WORK TO COMPLETE: For every line of the material below, check for the string "along" and return the line if it is there.

━━━

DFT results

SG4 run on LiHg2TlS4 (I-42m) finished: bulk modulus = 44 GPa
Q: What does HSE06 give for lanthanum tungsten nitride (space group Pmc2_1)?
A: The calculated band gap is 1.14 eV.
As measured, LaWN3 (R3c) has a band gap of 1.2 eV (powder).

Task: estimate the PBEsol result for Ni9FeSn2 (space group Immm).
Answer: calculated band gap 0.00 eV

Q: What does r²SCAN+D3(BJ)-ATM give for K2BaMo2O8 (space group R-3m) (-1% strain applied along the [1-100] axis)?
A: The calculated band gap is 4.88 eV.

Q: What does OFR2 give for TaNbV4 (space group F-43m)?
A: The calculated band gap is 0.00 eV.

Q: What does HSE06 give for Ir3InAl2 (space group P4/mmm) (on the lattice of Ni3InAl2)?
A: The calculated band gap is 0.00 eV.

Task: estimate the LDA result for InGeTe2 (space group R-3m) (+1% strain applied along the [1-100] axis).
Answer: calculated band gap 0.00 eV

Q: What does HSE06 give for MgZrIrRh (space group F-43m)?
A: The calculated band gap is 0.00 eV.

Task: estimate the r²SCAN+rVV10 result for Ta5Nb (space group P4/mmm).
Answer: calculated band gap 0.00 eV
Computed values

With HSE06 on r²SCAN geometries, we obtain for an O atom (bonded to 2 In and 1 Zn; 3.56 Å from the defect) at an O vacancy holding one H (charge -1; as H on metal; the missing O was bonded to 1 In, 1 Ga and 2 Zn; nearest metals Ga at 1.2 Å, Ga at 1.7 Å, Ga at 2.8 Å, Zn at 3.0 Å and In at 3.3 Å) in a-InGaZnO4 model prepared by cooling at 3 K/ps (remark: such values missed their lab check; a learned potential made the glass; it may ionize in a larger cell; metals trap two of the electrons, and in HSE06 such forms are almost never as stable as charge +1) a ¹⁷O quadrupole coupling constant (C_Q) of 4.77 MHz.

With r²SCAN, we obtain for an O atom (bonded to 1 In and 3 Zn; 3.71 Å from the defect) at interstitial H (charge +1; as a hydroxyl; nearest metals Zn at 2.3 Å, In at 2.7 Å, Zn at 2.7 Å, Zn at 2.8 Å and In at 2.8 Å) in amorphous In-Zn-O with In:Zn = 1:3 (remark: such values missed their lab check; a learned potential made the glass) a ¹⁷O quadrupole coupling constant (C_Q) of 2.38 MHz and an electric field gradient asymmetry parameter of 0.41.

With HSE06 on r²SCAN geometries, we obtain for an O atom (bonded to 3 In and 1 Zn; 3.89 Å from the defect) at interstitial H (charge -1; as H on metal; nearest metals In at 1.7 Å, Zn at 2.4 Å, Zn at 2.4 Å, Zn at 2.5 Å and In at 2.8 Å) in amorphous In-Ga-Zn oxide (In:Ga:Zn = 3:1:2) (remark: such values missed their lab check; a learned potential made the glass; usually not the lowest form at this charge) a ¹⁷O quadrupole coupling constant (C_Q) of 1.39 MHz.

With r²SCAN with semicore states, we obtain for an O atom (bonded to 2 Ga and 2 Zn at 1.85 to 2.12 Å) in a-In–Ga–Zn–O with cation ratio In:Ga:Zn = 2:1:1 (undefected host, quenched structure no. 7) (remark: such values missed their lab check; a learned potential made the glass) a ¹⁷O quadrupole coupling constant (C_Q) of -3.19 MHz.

━━━

SOLUTION:
Q: What does r²SCAN+D3(BJ)-ATM give for K2BaMo2O8 (space group R-3m) (-1% strain applied along the [1-100] axis)?
Task: estimate the LDA result for InGeTe2 (space group R-3m) (+1% strain applied along the [1-100] axis).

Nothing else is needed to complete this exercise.